» What you are asked to do: Nothing but an exact copy of the data should be given.

» Records from a dataset:
:::
First-principles data

Compound & Space group & System & expt. & Method & Remark & Result \\
\hline
Ir & Fm$\bar{3}$m, no. 225 & free-standing wire, 1.22 nm across and running along [111],, periodic cell of 55 atoms, current parallel to the wire, at 300 K & - & RPBE on rescaled r2SCAN geometries & not checked against measurements & G$_{ball}$ 10.1 G₀; G$_{ballistic}$/A 0.655 ×10¹⁵ S/m²; per-area ballistic conductance ratio (G/A)/(G/A)_bulk 0.349; (σ/τ)/(σ/τ)_bulk at equal constant τ 0.0990 \\
a-In-Ga-O (cation ratio In:Ga = 2:1) & - & O atom (bonded to 3 In and 1 Ga; 3.01 Å from the defect) at an O vacancy holding one H (charge +1; as H on metal; the missing O was bonded to 2 In and 1 Ga; nearest metals In at 2.0 Å, In at 2.1 Å, Ga at 2.8 Å, In at 3.1 Å and Ga at 3.2 Å) & - & HSE06 on r2SCAN geometries & such values missed their lab check; a learned potential made the glass; includes a lasting rearrangement of the glass; the sign means little, as η is near 1 & ¹⁷O quadrupolar coupling constant C_Q 1.72 MHz \\
Ta adatom on pristine freestanding monolayer h-BN & - & adsorption geometry, 72-atom sheet under periodic boundary conditions & - & r2SCAN+rVV10 & - & highest occupied molecular orbital (HOMO) energy with respect to the vacuum on the atom's side of the sheet -3.35 eV; absolute LUMO level on the vacuum scale, atom side -2.10 eV \\
ZnInGaO4 & R3m & As on Ga's site, ordered model, charge +2 & - & DFT (r2SCAN) & - & minimum principal value of the onsite force-constant tensor Φ$_{ii}$ of the arsenic atom 30.3 eV/Å²; As self-force constant in the principal direction of intermediate stiffness 41.9 eV/Å²; on-site force constant of As along the stiffest direction 41.9 eV/Å² \\
C adatom layer on the (111) face of molybdenum & - & 1.2 nm² surface supercell & - & RPBE//rev-vdW-DF2 & - & average formation energy per adsorbate at a coverage of 0.8 nm⁻², relative to gas-phase CH$_4$ and H$_2$ 1.49 eV \\
gaseous TaF3Cl & - & name: chlorotrifluorotantalum & - & ωB97X-D3(BJ) & - & zero-point energy correction 0.200 eV; lowest normal-mode frequency (harmonic) 116 1/cm; highest harmonic vibrational frequency 696 1/cm \\
gas-phase ion-pair formation e⁻ + Zn(allyl)Me → ZnMe⁺ + allyl⁻ + e⁻ & - & - & - & r2SCAN-D4//ωB97X-D3(BJ) & not checked against measurements & 0 K thermochemical threshold energy 9.30 eV \\
gaseous TaCl4(NH2) & - & - & - & PBE0-D3(BJ) & - & closest Ta-Cl separation between the central atom and its ligands 2.282 Å; d$_{max}$(Ta-Cl), center to ligand 2.318 Å; Ta-L bond length (L bound through N) 1.941 Å; q(Ta) of the central atom, IAO 1.40 e; QTAIM charge on the central Ta 2.66 e \\
Si-I & - & B at an interstitial site ($\mathrm{B_{i}}$), charge 0, spin 1/2, about Cs symmetry, nucleus: Si with 1 B at 2.02 Å and 3 Si at 2.35 to 2.38 Å, 2.02 Å from the atom with the most spin & - & hybrid DFT (HSE06) & this charge is never the stable one; the isotropic part lacks core polarization & weakest principal silicon-29 hyperfine coupling -19.5 MHz; ²⁹Si principal hyperfine coupling constant (intermediate in magnitude) -20.1 MHz; ²⁹Si A-tensor eigenvalue of greatest magnitude -22.5 MHz \\
Ni at the coincidence interface of Mo(110) with Ti-terminated TiN(111) & - & most stable site, one solute atom per 0.98 nm², matched at 14:13 surface cells, rotated by 0.8°, TiN strained by 0.2% and -2.7% & - & DFT (r2SCAN) & an idealized interface, with no sites tried inside the TiN & nearest Mo neighbor distance of the Ni solute 2.66 Å; nearest Ti neighbor distance of the Ni solute 2.69 Å; nearest N neighbor distance of the Ni solute 3.56 Å; atoms-in-molecules (AIM) charge of the Ni solute atom -0.73 e; Hirshfeld magnetic moment of the Ni solute 0.00 μB; volume of the Voronoi polyhedron around the Ni solute 15.9 Å^3 \\
La1 Pd1 & Cmcm, no. 63 & axes a < c < b & a = 3.947, b = 11.036, c = 4.663 Å (Guinier powder diffraction, on the paper's own axes) & DFT (r2SCAN) & - & unit cell dimension a 3.972 Å; cell length b 11.115 Å; unit-cell parameter c 4.643 Å \\
distorted form of the adsorbate-free c-TaN(100) surface & - & O atom (bonded to N, and to Ta of the surface) of intact adsorbed N2O, θ = 0.65 nm⁻² & - & RPBE ΔSCF on r2SCAN+rVV10 geometries & not checked against measurements; the thin slab distorts; the surface is metastable, as it has a lower form; the slab is probably too thin, so it may be 0.4 eV off; at best metastable, as a reacted form is lower & O 1s CLS vs. N-bonded O in gas-phase N$_2$O (WF of the adsorbate-free surface added) -7.63 eV \\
:::
» Response to the task:
First-principles data

Compound & Space group & System & expt. & Method & Remark & Result \\
\hline
Ir & Fm$\bar{3}$m, no. 225 & free-standing wire, 1.22 nm across and running along [111],, periodic cell of 55 atoms, current parallel to the wire, at 300 K & - & RPBE on rescaled r2SCAN geometries & not checked against measurements & G$_{ball}$ 10.1 G₀; G$_{ballistic}$/A 0.655 ×10¹⁵ S/m²; per-area ballistic conductance ratio (G/A)/(G/A)_bulk 0.349; (σ/τ)/(σ/τ)_bulk at equal constant τ 0.0990 \\
a-In-Ga-O (cation ratio In:Ga = 2:1) & - & O atom (bonded to 3 In and 1 Ga; 3.01 Å from the defect) at an O vacancy holding one H (charge +1; as H on metal; the missing O was bonded to 2 In and 1 Ga; nearest metals In at 2.0 Å, In at 2.1 Å, Ga at 2.8 Å, In at 3.1 Å and Ga at 3.2 Å) & - & HSE06 on r2SCAN geometries & such values missed their lab check; a learned potential made the glass; includes a lasting rearrangement of the glass; the sign means little, as η is near 1 & ¹⁷O quadrupolar coupling constant C_Q 1.72 MHz \\
Ta adatom on pristine freestanding monolayer h-BN & - & adsorption geometry, 72-atom sheet under periodic boundary conditions & - & r2SCAN+rVV10 & - & highest occupied molecular orbital (HOMO) energy with respect to the vacuum on the atom's side of the sheet -3.35 eV; absolute LUMO level on the vacuum scale, atom side -2.10 eV \\
ZnInGaO4 & R3m & As on Ga's site, ordered model, charge +2 & - & DFT (r2SCAN) & - & minimum principal value of the onsite force-constant tensor Φ$_{ii}$ of the arsenic atom 30.3 eV/Å²; As self-force constant in the principal direction of intermediate stiffness 41.9 eV/Å²; on-site force constant of As along the stiffest direction 41.9 eV/Å² \\
C adatom layer on the (111) face of molybdenum & - & 1.2 nm² surface supercell & - & RPBE//rev-vdW-DF2 & - & average formation energy per adsorbate at a coverage of 0.8 nm⁻², relative to gas-phase CH$_4$ and H$_2$ 1.49 eV \\
gaseous TaF3Cl & - & name: chlorotrifluorotantalum & - & ωB97X-D3(BJ) & - & zero-point energy correction 0.200 eV; lowest normal-mode frequency (harmonic) 116 1/cm; highest harmonic vibrational frequency 696 1/cm \\
gas-phase ion-pair formation e⁻ + Zn(allyl)Me → ZnMe⁺ + allyl⁻ + e⁻ & - & - & - & r2SCAN-D4//ωB97X-D3(BJ) & not checked against measurements & 0 K thermochemical threshold energy 9.30 eV \\
gaseous TaCl4(NH2) & - & - & - & PBE0-D3(BJ) & - & closest Ta-Cl separation between the central atom and its ligands 2.282 Å; d$_{max}$(Ta-Cl), center to ligand 2.318 Å; Ta-L bond length (L bound through N) 1.941 Å; q(Ta) of the central atom, IAO 1.40 e; QTAIM charge on the central Ta 2.66 e \\
Si-I & - & B at an interstitial site ($\mathrm{B_{i}}$), charge 0, spin 1/2, about Cs symmetry, nucleus: Si with 1 B at 2.02 Å and 3 Si at 2.35 to 2.38 Å, 2.02 Å from the atom with the most spin & - & hybrid DFT (HSE06) & this charge is never the stable one; the isotropic part lacks core polarization & weakest principal silicon-29 hyperfine coupling -19.5 MHz; ²⁹Si principal hyperfine coupling constant (intermediate in magnitude) -20.1 MHz; ²⁹Si A-tensor eigenvalue of greatest magnitude -22.5 MHz \\
Ni at the coincidence interface of Mo(110) with Ti-terminated TiN(111) & - & most stable site, one solute atom per 0.98 nm², matched at 14:13 surface cells, rotated by 0.8°, TiN strained by 0.2% and -2.7% & - & DFT (r2SCAN) & an idealized interface, with no sites tried inside the TiN & nearest Mo neighbor distance of the Ni solute 2.66 Å; nearest Ti neighbor distance of the Ni solute 2.69 Å; nearest N neighbor distance of the Ni solute 3.56 Å; atoms-in-molecules (AIM) charge of the Ni solute atom -0.73 e; Hirshfeld magnetic moment of the Ni solute 0.00 μB; volume of the Voronoi polyhedron around the Ni solute 15.9 Å^3 \\
La1 Pd1 & Cmcm, no. 63 & axes a < c < b & a = 3.947, b = 11.036, c = 4.663 Å (Guinier powder diffraction, on the paper's own axes) & DFT (r2SCAN) & - & unit cell dimension a 3.972 Å; cell length b 11.115 Å; unit-cell parameter c 4.643 Å \\
distorted form of the adsorbate-free c-TaN(100) surface & - & O atom (bonded to N, and to Ta of the surface) of intact adsorbed N2O, θ = 0.65 nm⁻² & - & RPBE ΔSCF on r2SCAN+rVV10 geometries & not checked against measurements; the thin slab distorts; the surface is metastable, as it has a lower form; the slab is probably too thin, so it may be 0.4 eV off; at best metastable, as a reacted form is lower & O 1s CLS vs. N-bonded O in gas-phase N$_2$O (WF of the adsorbate-free surface added) -7.63 eV \\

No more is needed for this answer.